Of the trio, it is Mr Leach who is the key defector. Although he called this week for a “new approach to our interaction with the world”, he was best known, until his own defeat in 2006, as chairman of the House banking committee and a financial watchdog of high integrity. Among today’s Republicans are many who still profess Mr Leach’s budget-balancing kind of conservatism. Mr Obama’s fiscal policy is more compatible with such a conservatism than the deficit-widening tax-cuts John McCain proposes. In fact, Mr McCain’s career of eloquent opposition to George W. Bush’s tax slashing is more compatible with Mr Obama’s platform than his own. According to a new poll from the Pew Research Centre, McCain supporters, asked to say what they admire about Mr Obama, most often name his economic positions.
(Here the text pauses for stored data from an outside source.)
## an N vacancy in a stack of monoclinic ZrO2(010) between TiN(001) electrodes with 5.5 more O per nm², in the electrode's outer plane at interface 1, at a site bonded to 5 Ti, 9.2×10¹³ per cm²
hybrid DFT (HSE06) results
remark: one site in one model; the defect moves or rebonds away from this site; includes a wider rearrangement of the stack; not checked against measurements
formation energy at the metal gate Fermi level, chemical potential from N2 molecules: -0.94 eV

| Formula | Space group | Case | Functional | Result |
|---|---|---|---|---|
| W2MoSi6 | Fmmm | - | r2SCAN | density of electronic states g(E) within roughly 0.4 eV on either side of the Fermi level 0.098 states/eV per atom |
| trigonal BeCdSeTe | P3m1, trigonal | point defect Sb$_{\mathrm{Te}}$, 1 out of 9 | r2SCAN | calculated largest gap near E$_{F}$ 1.399 eV; calculated highest occupied to lowest unoccupied eigenvalue gap 0.000 eV |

Calculated properties

Calculations on K₄ZnSb₂ (potassium zinc antimonide) (R-3m) with vdW-DF-cx yield a shear modulus (Hill average) of 5.58 GPa, a Young's modulus (Hill average) of 14.84 GPa, an elastic constant C11 of 26.24 GPa, an elastic constant C12 of 8.94 GPa and an elastic constant C13 of 6.53 GPa.
With PET-MAD-S 1.6 (machine-learned potential), we obtain for Ti3N (R-3c) a shear modulus (Hill average) of 77.95 GPa, a Young's modulus (Hill average) of 202.4 GPa, an elastic constant C11 of 260.9 GPa, an elastic constant C12 of 125.0 GPa, an elastic constant C13 of 105.3 GPa and an elastic constant C33 of 312.7 GPa.
With PET-OMAD-S+D3(BJ) (machine-learned potential), we obtain for half-Heusler TiIrAs a shear modulus (Hill average) of 50.05 GPa, a Young's modulus (Hill average) of 139.4 GPa, an elastic constant C11 of 257.2 GPa, an elastic constant C12 of 195.3 GPa, an elastic constant C44 of 69.09 GPa and a Poisson's ratio (Hill average) of 0.392.
With GGA-PBEsol, we obtain for BaAs₂Sb (C2/m) a shear modulus (Hill average) of 17.18 GPa, a Young's modulus (Hill average) of 44.31 GPa, a Poisson's ratio (Hill average) of 0.289, a longitudinal speed of sound in a polycrystal of 3.163 km/s, a transverse speed of sound in a polycrystal of 1.721 km/s and an elastic Debye temperature of 185.5 K.
With PET-OMat-S (machine-learned potential), we obtain for intermetallic Sc₆Co₃NiZn₂ (I4mm) a shear modulus (Hill average) of 41.69 GPa, a Young's modulus (Hill average) of 108.8 GPa, a highest zone-centre vibration of the computed cell of 275.3 cm⁻¹, an energy of mixing from Sc3Co2Zn and Sc3Ni2Zn in the P4/mmm structure of 4.551 meV/atom, a Poisson's ratio (Hill average) of 0.305 and a longitudinal speed of sound in a polycrystal of 5.284 km/s.
With MACE-MPA-0 (machine-learned potential), we obtain for In₃BN₄ (P-43m) a shear modulus (Hill average) of 64.26 GPa, a Young's modulus (Hill average) of 170.4 GPa, an elastic constant C11 of 224.2 GPa, an elastic constant C12 of 132.1 GPa, an elastic constant C44 of 80.35 GPa and a Poisson's ratio (Hill average) of 0.326.
Calculations on ScY₂AlN₄ (scandium yttrium aluminum nitride) (P2/m) with GGA-PBEsol yield a shear modulus (Hill average) of 117.6 GPa, a Young's modulus (Hill average) of 292.1 GPa, a Poisson's ratio (Hill average) of 0.242, a longitudinal speed of sound in a polycrystal of 8.111 km/s and a transverse speed of sound in a polycrystal of 4.730 km/s.
Calculations on In₃GaSb₂As₂ (Cm) with SevenNet-l3i5 (machine-learned potential) yield a shear modulus (Hill average) of 17.10 GPa, a Young's modulus (Hill average) of 45.23 GPa, a highest zone-centre vibration of the computed cell of 210.4 cm⁻¹, a Poisson's ratio (Hill average) of 0.323, a Vickers hardness (empirical estimate) of 2.582 GPa and a longitudinal speed of sound in a polycrystal of 3.495 km/s.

DFT results

Compound & Symmetry & Case & lab value & Functional & Volume [Å³ per atom] \\
\hline
ScRhGe & #62 & - & - & r2SCAN & 16.6 \\
TlAuS₂ & #14 & - & - & r2SCAN+rVV10 & 24.3 \\
BaPtCl₆ (barium chloroplatinate) & #2 & non-spin-polarized & - & r2SCAN+rVV10 & 26.5 \\
TaNCl₂ & #44 & - & - & PBE & 24.8 \\
LiBeBN2 & Cccm & - & - & r2SCANh & 9.7 \\
NaCu₃S₂ & #111 & - & - & HSE06 & 22.2 \\
Ni(CN)2 & C2/m & - & - & r2SCAN & 15.2 \\
VOF₃ (vanadyl trifluoride) & #44 & - & VOF3 (P21/c): volume = 13.02 Å³/atom (183 K, diffraction) & HSE06+D3 & 13.5 \\
NaSbF₆ (sodium hexafluoroantimonate(V)) & #149 & - & NaSbF6 (Fm-3m): volume = 17.13 Å³/atom (diffraction) & HSE06 & 15.5 \\
γ-vanadium dihydride & #225 & - & volume = 6.49 Å³/atom (diffraction) & PBE & 6.2 \\
Nb₄Au & #69 & - & - & r2SCAN & 17.8 \\
LuScPt₂In & #127 & - & - & r2SCAN & 19.9 \\
Li4Ni3CoO8 & C2/m & - & - & r2SCAN & 8.2 \\
RhTe₈ & #148 & - & - & r2SCAN+rVV10 & 31.1 \\
LiCoPdF₆ & #146 & - & - & PBE & 12.6 \\
MnMoCl₆ & #1 & - & - & r2SCAN+U+rVV10 & 24.5 \\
{"formula": "Pt3ZnS5O", "sg": "Amm2", "xc": "DFT (r2SCAN)", "remark": "doubtful: it includes the strain energy of another functional's geometry", "alloy formation enthalpy from the Cmmm parent compounds Pt3ZnO6 and Pt3ZnS6 [meV per atom]": 29.72}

Computed values

Crystal & Space group & Case & lab value & Method & Ionization potential (IP) [eV] \\
\hline
wurtzite ZnO & P63mc & (10-10) surface, 11.2 Å film & ionisation energy 7.82 eV ((10-10) face) & HSE & 6.92 \\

Computed values

When the gas-phase ion-pair formation e⁻ + SiH2Et2 → SiH2Et⁻ + C2H5⁺ + e⁻ is calculated with ωB97M-V//ωB97X-D3(BJ) (remark: not checked against measurements), the thermodynamic energy threshold E_thr at 0 K is 10.42 eV. We ran PBE0-D3(BJ)//ωB97X-D3(BJ) on electron-impact ion-pair formation from gas-phase SiF(OH)3 giving Si(OH)3⁺ and F⁻ (remark: not checked against measurements) and found that its thermodynamic energy threshold E_thr at 0 K is 10.36 eV. We ran PBE0-D3(BJ)//ωB97X-D3(BJ) on the gas-phase dissociative ionization e⁻ + MoCl(OMe) → Mo(OMe) + Cl⁺ + 2 e⁻ (remark: not checked against measurements) and found that its thermodynamic energy threshold E_thr at 0 K is 17.25 eV. When the gas-phase dissociative ionization e⁻ + WF5(OtBu) → WF4(OtBu) + F⁺ + 2 e⁻ is calculated with B2GP-PLYP-D3(BJ)//ωB97X-D3(BJ) (remark: not checked against measurements), the thermodynamic energy threshold E_thr at 0 K is 22.50 eV.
Calculated properties

CdAt₂ (space group I4̄2d) was studied in mTASK, where its harmonic average of the effective mass of holes over crystal directions equals 0.847 m₀. BaMnWO₆ (space group P312) was studied in BEEF-vdW, where its harmonic average of the effective mass of holes over crystal directions equals 1.996 m₀ and its maximum site-projected spin moment equals 2.787 μB.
Simulation summary

compound & system & method & remark & log10 of the net rate per site in s⁻¹ at 250 °C, ignoring competing reactions & log10 of the net rate per site in s⁻¹ at 400 °C, ignoring competing reactions & log10 of the net rate per site in s⁻¹ at 550 °C, ignoring competing reactions \\
\hline
non-crystalline SiO2 with 4.1 surface OH groups per square nanometer & reaction [C6H4N3]* + MoO2Cl2 → Cl* + [C6H4N3]MoO2Cl at a full inhibitor layer of benzotriazole (bound by benzotriazole + OH* → C6H4N3* + H2O; 2.1 per nm²), at a gas pressure of 10 Pa, in a 1.45 nm² simulation cell & transition-state theory on r2SCAN+rVV10 & not checked against measurements; an unconfirmed saddle; one patch of a glass that a learned potential made; the slab has a lower form; with estimated vibrations & -3.2 & -2.6 & -2.1 \\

Computed values

With RPBE, we obtain for the (11-20) surface of Pd3Au2Bi (P-3m1) a ΔE_ads(OH) at the RPBE level of 1.02 eV, a ΔE_ads(OOH) at the RPBE level of 4.26 eV and a RPBE adsorption energy difference (OH minus OOH) of -3.244 eV.
With r²SCAN, we obtain for IrHgIn₃ (Pm-3m) a magnetization M of 0.0 μ_B/atom.
With r²SCAN, we obtain for Mn₂RuSn₃ (Cmmm) a cell volume per atom of 20 Å^3/atom.
Calculations on Bi2Ti4O11 (C2/m) with an optimally tuned hybrid (PBE-based) yield a tuned fraction of short-range exact exchange of 19.4 % and a second central moment of the Wannier function used in the tuning procedure of 1.24 Å².
With r²SCAN, we obtain for hexagonal tungsten bronze-type aluminum fluoride a direction-averaged CLTE at 300 K (full QHA with r2SCAN) of 11.0 ppm/K and a proportion of the positive part of the thermal expansion coefficient α at 300 K cancelled by phonons with Grüneisen parameter γ < 0, from the r2SCAN functional of 2 %.
With r2SCAN+rVV10, we obtain for CaCu5-type LaNi5 (P6/mmm) an incompressibility of 153 GPa. Measurements on it find a bulk modulus of 127 GPa (hexagonal).
With r²SCAN, we obtain for ThUCu₄Si₄ (P4/mmm) a formation energy per atom of -0.5 eV atom⁻¹.
Calculations on YCu₄Al₈ (I4/mmm) with r²SCAN yield a formation energy per atom of -0.3 eV atom⁻¹.
Calculations on the (010) surface of ScNiGa2 (Cmcm) (no spin) with r²SCAN yield an electron work function of 3.5 eV.
With r²SCAN, we obtain for Cr₂Ru (Fd-3m) (remark: the magnetic order is undecided) a magnetization M of 0.0 μ_B/atom.
With HSE06, we obtain for Mg3Se2S (Cc) a theoretical smallest valence-to-conduction band separation at the same k-point of 3.80 eV, a theoretical band-gap energy (incl. SOC) of 3.70 eV, a density of 2.90 g/cm³ and a ΔE vs. competing phases of 15 meV/atom.
With r²SCAN, we obtain for ZnHf3N2 (P63/mmc) a formation energy per atom of -1.3 eV atom⁻¹.
Calculations on SrMg₅P₄ (P-3m1) with HSE06 yield a theoretical band gap of 1.9 eV.
With r²SCAN, we obtain for the (100) facet of MnFeP₂ (Pmc2₁) an electron work function of 5.1 eV.
With r²SCAN, we obtain for Ca7MgPt24O48 (Cmmm) an incompressibility of 208 GPa.
With HSE06, as a correction to r2SCAN+rVV10, we obtain for the (010) facet of Sb₃O₂F₅ (P2/c) an ionization energy of the lowest-energy surface (HSE06) of 7.32 eV and a HSE06 electron affinity of 2.36 eV.
Calculations on LaY₂Ge₄ (Immm) with r²SCAN yield a rigidity modulus of 35 GPa and a modulus of elasticity of 91 GPa.
Calculations on high-temperature Ru₂Ge₃ with r2SCANh yield a theoretical smallest valence-to-conduction band separation at the same k-point of 0.85 eV, a density of 9.25 g/cm³ and a ΔE vs. competing phases of 7 meV/atom. In the lab, Ru2Ge3 (P-4c2) shows a band gap of 0.34 eV (tetragonal high-temperature phase, high-temperature phase, gap derived from resistivity, resistivity vs temperature). In the lab, Ru2Ge3 (orthorhombic Ru2Ge3 type, Pbcn) shows a density of 9.23 g/cm³ (X-ray density).
Calculations on Cr₂SiO₄ (chromium(II) orthosilicate) (Fddd) with HSE06 yield a theoretical band gap of 4.1 eV.
With r²SCAN, we obtain for Hg4BeSe5 (I-4) a magnetization M of 0.0 μ_B/atom.
Calculations on RbGeI3 (Pm-3m) with r2SCAN+rVV10 yield a formation energy per atom of -0.8 eV atom⁻¹.
Calculations on LiAg₃Ga₂₀S₃₂ (I-42m) with HSE06 yield a theoretical band-gap energy (incl. SOC) of 2.39 eV, a density of 3.70 g/cm³ and a ΔE vs. competing phases of 5 meV/atom.
With r²SCAN, we obtain for the (10-2) surface of BaCaGaF7 (P21/c) an IP of 9.0 eV.
Calculations on 2H-tungsten ditelluride with r2SCAN+D4 yield a theoretical energy gap of a single layer in vacuum of 1.16 eV.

Simulation summary

At the PET-OMat-S+D3(BJ) (machine-learned potential) level, trigonal ordered W0.25Mo0.75S1.5Se0.5 [P3m1] ((0001)-plane biaxial strain: +4.5%) shows an energy relative to the unstrained cell of 53.80 meV/atom and a mean in-plane stress, positive in tension of 10.12 GPa.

It is neither on foreign policy nor on economics but on religious values that Mr Obama has made his big pitch to party-switchers. In July, he shocked some Democrats by defending Mr Bush’s use of faith-based programmes as government service providers. He did so in Zanesville, Ohio, one of the most heavily evangelical towns in the country. A study released last week by the Barna Group, a Christian consulting firm, found Mr Obama reaping the rewards of his outreach. He leads among non-evangelical born-again Christians, by 43 per cent to 31, although Mr McCain continues to dominate among the highly politicised evangelicals, 61-17.

Mr Obama’s attempt to synthesise new policies is more sincere and thoroughgoing than that of any candidate since Reagan. You would think Republicans would like Mr Obama a lot more than Democrats like Mr McCain, who not only has been on the political scene for a quarter-century but has also signed on to many of the less popular fiscal dogmas of the Bush-era Republican party. But this advantage for Mr Obama in theory has not materialised in practice. Mr McCain has always had a stronger cross-party appeal than any Republican of his generation. As long ago as 2000, the high points of his presidential campaign were those states – Michigan in particular – that had open primaries, permitting Democrats to cross over and vote for him.

Perhaps due to the bitterness of this year’s Democratic primaries, Mr McCain’s advantage in crossover voting persists, according to that Pew poll. Among Democrats who supported Hillary Clinton in the primaries, only 72 per cent say they will vote for Mr Obama. Fully 18 per cent will back Mr McCain, and another 10 per cent are up for grabs. This is a sharp contrast to Republican supporters of Mr McCain’s primary opponents, 88 per cent of whom will back Mr McCain versus just 6 per cent who will go over to Mr Obama.

The US could benefit from the party shake-up that Mr Obama is trying to effect. That does not mean such a shake-up is happening. Most Obamacans are intellectuals, including a few who are actually conservative, such as the writers Francis Fukuyama and Andrew Bacevich. But the Republican party is no more a natural home for intellectuals than it is for feminists or trades unionists. Much has been made, stupidly, of the support of family members of prominent conservatives, from the daughter of former president Richard Nixon to the son of economist Milton Friedman – as if families never contain political disagreements.

There has been a former assistant secretary here and a former deputy secretary there. But not a single prominent conservative with either an ongoing political career or a continuing affection for the Republican party has yet chosen to back Mr Obama. The endorsement of General Colin Powell, for instance, or Chuck Hagel, the Nebraska senator, would be an election-shifting coup. Unless and until that happens, Obamacans will be a media phenomenon, not a political one.